While U.S. athletes have stayed silent about politics during these Olympic Games, their actions have spoken volumes.
First came the decision by U.S. team captains to pick runner Lopez Lomong, who was a Sudanese war refugee, to lead the U.S. delegation into the Aug. 8 opening ceremony as the team's flag bearer.
Many interpreted Lomong's selection as a dig at the Chinese government's support of Sudan, which has armed militias that have killed hundreds of thousands of people in the country's Darfur region.
On Friday night, the U.S. team entered the political fray again by choosing archer Khatuna Lorig, who was born in what is now the country of Georgia, to be the U.S. flag bearer in Sunday's closing ceremony.
With Georgia recently fighting a mismatched war against Russian troops in the separatist Georgian province of South Ossetia, many saw Lorig's selection as a show of support by U.S. athletes for the besieged Georgians.
Since breaking from the former Soviet Union, Georgia has moved closer to the United States and other Western powers while angering Russian leaders.
Lorig, however, played down the politics during a Saturday interview with McClatchy, saying her fellow U.S. athletes didn't pick her to score geopolitical points.
"It's more that they feel that I'm American, it doesn't matter where I was born," the 34-year-old West Hollywood, Calif., resident said. "I'm truly very proud to be an American and most definitely very proud to be on the U.S. team."
The conflict in her home country, however, did weigh on her mind as she competed Aug. 12 and 14, advancing to the archery quarterfinals before losing to world record holder Yun Ok-Hee of South Korea.
Loris said her parents fled their home in the Georgian city of Gori when Russian troops invaded earlier this month and are still staying with her brother in the capital of Tbilisi. While competing, Lorig had called to make sure her parents were all right and was reassured after talking to her mother.
Lorig later learned that her mother had spared her the worst details about the destruction in Gori so that she wouldn't be too upset to compete. The family's farm house was spared the destruction, but neighboring buildings weren't, Lorig said.

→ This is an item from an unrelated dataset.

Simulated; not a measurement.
{"formula": "Ca3Ir3Si8", "space_group": "F-43m", "property": "Mössbauer parameters", "of": {"nucleus": "193Ir"}, "method": {"name": "r²SCAN", "program": "our DFT code", "known_error": "In our tests its isomer shifts missed 7 measured ones by 0.12 mm/s on average, of a range of 2.5, but none was in an alloy."}, "notes": ["The parameters are for atoms at rest. They are calculated with harder PAW data than usual. Velocities are for the γ ray of 73 keV. The splitting has the sign of eQVzz, for the ground level's tabulated quadrupole moment Q of +751 mb (Stone, IAEA, INDC(NDS)-0833, 2021).", "The hyperfine field rests on the calculated magnetic order, leaves out its orbital and dipolar parts, which can be as large, and isn't given as a value. It has hardly been tested at this nucleus, and may be several times off.", "The isomer shift is against Ir metal, from the density at the nucleus by a straight line that is fitted to the measured shifts of 7 sites. So few sites make the known error itself unsure, and five of them are complex ions, which we calculated in salts of our own choice. We have compared this nucleus's splitting with measurement in only one oxide, where they agreed.", "Spin–orbit coupling is left out, which can move the gradients at and beside Ir. In our tests it moved some heavy elements' by next to nothing, and Bi's in Bi₂Se₃ by over half.", "The gradients are those of the magnetic state, whose order, uneven filling of the orbitals or slight distortion can give a site a gradient or an asymmetry that the structure's symmetry forbids.", "In our repeats, our DFT code's and VASP's largest splittings of this nucleus differed by over a quarter in 8 of 34 crystals.", "Where the asymmetry is near 1, the signs and Vzz's axis say little.", "The line was fitted to shifts from −2.26 to +0.26 mm/s, so one outside that range may be further off.", "The remaining notes are on the crystal's structure and ground state.", "r²SCAN can give a metal moments that are too large, or that the real one lacks, and can choose the wrong order."], "caution": "The crystal's structure or ground state is in some doubt; see the notes after the results.", "structure": {"cell": {"a": 12.544}, "sites": [["Ca", "4a", 0, 0, 0], ["Ca", "4c", 0.25, 0.25, 0.25], ["Ca", "16e", 0.649, 0.649, 0.649], ["Ir", "24f", 0.255, 0, 0], ["Si", "16e", 0.4266, 0.4266, 0.4266], ["Si", "48h", 0.1771, 0.1771, 0.0332]], "relaxed_in": "r²SCAN", "starting_structure": "a guess, made by putting other elements into another crystal's structure, and relaxing or resizing it with learned potentials"}, "values": {"sites": {"Ir": {"isomer_shift_mm_per_s": 0.35, "contact_hyperfine_field_T": null}}}, "ground_state": {"method": "r²SCAN", "program": "our DFT code", "energy_above_hull_meV_per_atom": 98, "magnetic_order": "ferromagnetic", "kind_of_order_is_decided_in_this_method": false}, "notes_on_the_results": {"notes": ["At Ir the calculation gives a contact hyperfine field of +3.7 T, counted as positive along the crystal's net spin moment.", "By Löwdin's projections, Ir's d orbitals hold 8.12 electrons, and dxy + dx²−y² − (dxz + dyz)/2 − dz² is −0.14, with z along the axis of Vzz. These counts move charge from anions to cations, so they compare only between sites with like neighbours, and to about 0.03 electron. A positive imbalance makes Vzz more positive, but uneven p orbitals, which aren't counted, often outweigh it.", "The remaining notes are on the crystal's structure and ground state.", "The magnetic order is undecided, since a rougher run with opposed spins, which are slight within the atomic spheres, ended near or below parallel spins and wasn't followed up.", "The ground state's Fermi level lies about 0.2 eV below a gap of about 0.5 eV, with 1 hole between them for every 28 atoms.", "Spin–orbit coupling takes the ground state's density of states at the Fermi level from 0.30 to 0.36 per eV per atom."]}, "run_times": {"this_property": ["Our DFT code, r²SCAN single point with electric field gradients, 2 runs (28 atoms, spin-polarised, 800 eV cutoff): 1.9 min (5×5×5 k-mesh) and 2.8 min (6×6×6 k-mesh) on 16 vCPUs (Intel Xeon).", "Our DFT code, r²SCAN single point (28 atoms, 6×6×6 k-mesh, spin-polarised): 76 s on 16 vCPUs (Intel Xeon).", "Together these used 95 vCPU-minutes."]}}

The archer expressed strong support for beleaguered Georgian President Mikhail Saakashvili, who she said had done much to improve the lives of ordinary Georgians.

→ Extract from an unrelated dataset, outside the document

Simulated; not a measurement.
{"formula": "MgHfIrAl", "space_group": "F-43m", "property": "lattice thermal conductivity", "of": {"temperature_K": 300}, "method": {"name": "the phonons' Boltzmann equation with three-phonon, four-phonon and isotope scattering, and wave-like tunnelling between branches, on forces from r²SCAN", "program": "The DFT code, phono3py 4.13 and FourPhonon 1.3, with our own scripts for the force constants", "known_error": "In our test of r²SCAN near 300 K on 44 crystals that are bonded in three dimensions, it lay typically 13% above single crystals' measured values and 50% above polycrystals', and one in ten was off by a factor of 2."}, "notes": ["The crystal is taken as perfectly ordered, and any mixing of its elements on one kind of site, as in a solid solution, would usually lower the conductivity, and greatly if their masses differ widely.", "The conductivity is a mean over directions, for the perfect lattice as it is at 0 K, whether or not that survives to this temperature.", "The force constants were fitted to the forces in 84 randomly displaced supercells, with Born charges found by perturbation theory with r²SCAN.", "The strongest bonds set the cubic forces' share, which says little of a loosely held atom.", "The carriers' medians are weighted by the heat that each mode carries, and that of the free path needn't be the product of the other two. These medians follow whichever modes still carry the heat, so more scattering can raise them.", "Branches are counted from the lowest at each wavevector.", "The phonons' mesh has 3,375 wavevectors, and a listed mode's share of the heat is that of all its equivalent wavevectors together. The modes nearest Γ also stand for the longer waves that the mesh misses, so their shares, and those of the lowest frequencies, depend on the mesh.", "Tunnelling between branches is in the conductivity, and is left out of the shares of the heat and of the medians.", "Wavevectors q are in the reciprocal axes of the conventional cell.", "The values leave out spin–orbit coupling.", "The remaining notes are on the crystal's structure and ground state.", "In an intermetallic compound, boride, carbide or silicide of a transition metal, the gap in r²SCAN can be too wide as well as too narrow."], "values": {"conductivity_W_per_m_K": 8.8, "isotopically_pure_conductivity_W_per_m_K": 8.9, "conductivity_in_100_nm_grains_W_per_m_K": 5.9, "frequency_below_which_heat_is_carried_in_100_nm_grains_cm-1": {"50%": 74, "90%": 133}, "percent_of_heat_by_the_lowest_three_branches_in_100_nm_grains": 89, "lattice_thermal_diffusivity_mm2_per_s": 3.8, "isochoric_heat_capacity_MJ_per_m3_K": 2.31, "heat_carriers": {"median_free_path_nm": 35, "median_speed_km_per_s": 2.3, "median_lifetime_ps": 16, "percent_of_heat_capacity_that_carries_half_the_heat": 2.4}, "frequency_below_which_heat_is_carried_cm-1": {"50%": 65, "90%": 115}, "percent_of_heat_by_frequency_cm-1": {"0 to 20": 6, "20 to 40": 17, "40 to 60": 20, "60 to 80": 27, "80 to 100": 14, "100 to 120": 8, "120 to 140": 2, "140 to 160": 1, "160 to 180": 2, "over 180": 4}, "percent_of_heat_by_branch": {"1": 35, "2": 27, "3": 30, "4": 0, "5": 1, "6": 3, "7 to 12": 4}, "modes_that_carry_the_most_heat": [{"branch": 3, "at": "q = (1/5, 1/15, 1/15)", "equivalent_wavevectors": 24, "frequency_cm-1": 55, "speed_km_per_s": 4.5, "lifetime_ps": 26, "percent_of_heat": 3.5}, {"branch": 3, "at": "q = (2/15, 0, 0)", "equivalent_wavevectors": 6, "frequency_cm-1": 30, "speed_km_per_s": 4.2, "lifetime_ps": 81, "percent_of_heat": 3.1}, {"branch": 3, "at": "q = (1/15, 1/15, 1/15)", "equivalent_wavevectors": 8, "frequency_cm-1": 32, "speed_km_per_s": 5.2, "lifetime_ps": 37, "percent_of_heat": 3.1}, {"branch": 1, "at": "q = (1/5, 1/15, 1/15)", "equivalent_wavevectors": 24, "frequency_cm-1": 29, "speed_km_per_s": 3.0, "lifetime_ps": 36, "percent_of_heat": 2.1}, {"branch": 2, "at": "q = (1/15, 1/15, 1/15)", "equivalent_wavevectors": 8, "frequency_cm-1": 14, "speed_km_per_s": 2.4, "lifetime_ps": 110, "percent_of_heat": 1.9}, {"branch": 1, "at": "q = (1/15, 1/15, 1/15)", "equivalent_wavevectors": 8, "frequency_cm-1": 14, "speed_km_per_s": 2.4, "lifetime_ps": 110, "percent_of_heat": 1.9}, {"branch": 3, "at": "q = (1/5, 1/5, 1/15)", "equivalent_wavevectors": 24, "frequency_cm-1": 72, "speed_km_per_s": 3.9, "lifetime_ps": 20, "percent_of_heat": 1.8}, {"branch": 3, "at": "q = (2/15, 2/15, 0)", "equivalent_wavevectors": 12, "frequency_cm-1": 48, "speed_km_per_s": 4.5, "lifetime_ps": 24, "percent_of_heat": 1.8}], "heat_capacity_weighted_anharmonic_linewidth_percent_of_frequency": 0.95, "cubic_forces_at_classical_thermal_displacements_percent_of_harmonic": 11, "four_phonon_percent_of_heat_carrying_phonons_scattering": 4, "tunnelling_percent_of_conductivity": 2}, "structure": {"cell": {"a": 6.387}, "sites": [["Mg", "4a", 0, 0, 0], ["Hf", "4c", 0.25, 0.25, 0.25], ["Ir", "4b", 0.5, 0.5, 0.5], ["Al", "4d", 0.75, 0.75, 0.75]], "relaxed_in": "r²SCAN", "starting_structure": "a calculated one from the Open Quantum Materials Database"}, "ground_state": {"method": "r²SCAN", "program": "dft", "energy_above_hull_meV_per_atom": 56, "magnetic_order": "none"}, "notes_on_the_results": {"notes": ["The conductivity would be 4% higher without four-phonon scattering, and 1% higher in the relaxation-time approximation.", "Our own correction for the longest sound waves, which phono3py's mesh samples poorly, gives 7% of the conductivity.", "The grains' walls are taken to scatter every phonon. The conductivity in grains includes 0.12 W/(m K) of tunnelling, which was calculated again with the walls' scattering added to the modes' widths.", "By the fitted force constants, the lowest optical mode at Γ is 140 cm⁻¹, with 54% of its kinetic energy on Ir and 35% on Hf; and the lowest mode of the waves that double the cell, at L, is 81 cm⁻¹, moving the atoms mostly across the wavevector, with 57% of its kinetic energy on Ir and 39% on Hf. A mode can be low because its atoms are heavy, so these shares needn't show which atom is held most loosely.", "A separate calculation of its harmonic spectrum, by frozen waves, found no imaginary mode at its own wavevectors."]}, "run_times": {"this_property": ["Drawing of randomly displaced supercells: 1 s on 4 vCPUs (AMD EPYC).", "r²SCAN single point, 16 runs (32 atoms): from 6 s (18 k-points) to 35 s (36 k-points) on 16 vCPUs, summing to 4.1 min.", "r²SCAN single point, 72 runs: from 12 s (16 atoms, 3×3×3 k-mesh) to 46 s (28 atoms, 18 k-points) on 4 vCPUs (Intel Xeon), summing to 34 min.", "r²SCAN DFPT permittivity and Born charges with their ground state (4 atoms, 6×6×6 k-mesh, further k-points of its own for the field's response): 24 s on 4 vCPUs (Intel Xeon).", "phono3py and FourPhonon, phonon Boltzmann transport with three-phonon scattering and randomly sampled four-phonon processes, after a fit of force constants to given forces (4 atoms, 3,375 three-phonon q-points): 94 s on 16 vCPUs (AMD EPYC).", "Together these used 3.8 vCPU-hours."]}}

"I feel sad and I feel very upset," Lorig said. "But I know Georgia has very good relations with other countries and the world is not blind and will not just stand by."
Archery team captain Victor Wunderle said he nominated Lorig to be U.S. flag bearer in recognition of the respect her fellow athletes held her in. Lorig had won the Olympic bronze medal in 1992 as part of a team representing countries of the former Soviet Union and has helped coach many of her fellow U.S. archers.

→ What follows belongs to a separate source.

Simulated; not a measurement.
{"formula": "Ga3Sn2", "space_group": "R-3m", "property": "optical response and colour of a metal", "method": {"name": "r²SCAN", "program": "dft", "known_error": "In our tests on 21 metals, its reflectance near 633 nm missed the measured one by 4 percentage points in the median, but by 19 to 28 in copper, TiN and AuAl₂, and in an earlier test by 38 in VN."}, "notes": ["The spectrum is that of independent particles, without local fields or spin–orbit coupling. The free electrons' damping isn't calculated, but taken as 0.1 eV. The transitions between bands are smeared by 0.1 eV, and their lifetimes, which would smooth peaks and dips, are left out.", "A reflectance is a flat surface's at normal incidence, and the colour is that of its mirror reflection in daylight. They and ε are means over polarisations. The film is free-standing and has that mean ε, and the sunlight is AM1.5G. The sphere is far smaller than the wavelength, and a value for a range is a mean over photon energy.", "The lowest plasmon is taken as the first energy at which ε₁ rises through zero with an ε₂ under 2, or under 5 if that zero is sharp. The strongest peak of energy loss can lie far higher. Over 8 eV ε₁ often grazes zero, so the plasmon can be many eV wide, and another zero could have counted. Its energy hasn't been tested against measurement.", "The remaining notes are on the crystal's structure and ground state.", "r²SCAN puts grey tin, the reference for Sn, about 0.1 eV per atom too far below white tin, the metal (against the real difference in Mehl et al., arXiv:2010.07168). So a metal's formation energy can be about 0.1 eV too high for each Sn atom, as our fit to measured intermetallics also finds, with a wide scatter. That changes its energy above the hull only where elemental Sn is a competing phase."], "values": {"unscreened_plasma_energy_of_free_electrons_eV": 9.93, "polarisation_of_plasmon_and_onset": "none, as they are those of the mean ε", "lowest_plasmon_eV": 13.65, "interband_onset_eV": null, "reflectance_percent": {"450 nm": 91, "550 nm": 91, "633 nm": 89, "650 nm": 89}, "permittivity_at_633_nm": {"ε1": -47, "ε2": 21}, "interband_ε2": {"0.5 eV": 97, "0.75 eV": 51, "1 eV": 50, "1.25 eV": 58, "1.5 eV": 47, "2 eV": 18, "3 eV": 4.2, "5 eV": 2.6}, "plasmonic_quality_−ε1/ε2_at_633_nm": 2.3, "colour_CIELAB": {"L*": 96, "a*": 0, "b*": 0, "C*": 0}, "sunlight_absorbed_by_an_opaque_piece_percent": 11, "daylight_through_a_10_nm_film_percent": 12, "width_of_hyperbolic_range_eV": 0.0, "absorption_of_a_small_sphere_in_water_um2_per_um3": {"400 to 700 nm": 3.2, "700 to 1350 nm": 1.1}, "mean_interband_ε2_from_800_to_2500_nm": 55}, "structure": {"cell": {"a": 4.025, "c": 24.083}, "sites": [["Ga", "3a", 0, 0, 0], ["Ga", "6c", 0, 0, 0.3876], ["Sn", "6c", 0, 0, 0.2086]], "relaxed_in": "r²SCAN", "starting_structure": "a calculated one from the Alexandria database"}, "ground_state": {"method": "r²SCAN", "program": "dft", "energy_above_hull_meV_per_atom": 144, "magnetic_order": "none"}, "notes_on_the_results": {"notes": ["The free electrons' plasma energy is 9.93 eV (9.9 across c and 10.0 along c). With the transitions between bands, the lowest plasmon lies at 13.65 eV, where the mean ε₁ rises through zero and ε₂, with the free electrons' part, is 0.18.", "Up to 8 eV, the mean ε₂ of the transitions between bands has a local peak of 3.0 at 5.2 eV. It is already over 1 at 0.3 eV, the lowest energy that is looked at, so no onset is given. A clear window, in which it stays under 1 just above the plasmon, is looked for only where the plasmon lies under 5 eV.", "The absorption of a small sphere of it in water has no strong, clear peak between 0.5 and 5 eV, but rises to 146 μm² per μm³ by 5 eV. The sphere's plasmon needs ε₁ near −3.5 and a small ε₂."]}, "run_times": {"this_property": ["r²SCAN single point with independent-particle optics (5 atoms, 578 k-points, 289-point k-mesh for the optics, 69 bands, k·p interpolation between the k-points): 83 s on 4 vCPUs (Intel Xeon)."]}}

"This isn't about the governments in the world," Lorig said. "This isn't about international politics. Khatuna was elected by her peers, elected by other athletes. Khatuna has a great story."
Lorig has competed on three Olympic national teams - the Unified Team of the former Soviet Union in 1992, the Georgian delegations of 1996 and 2000 and this year's U.S. team. Lorig moved to New Jersey from her native country in 1996 but could only join the U.S. team after winning American citizenship in May 2005.
Lorig said one of the first things she did after becoming a citizen was join the U.S. Olympic squad.
"I love this country," Lorig said. "It's the number one country in the world, and I'm holding its flag."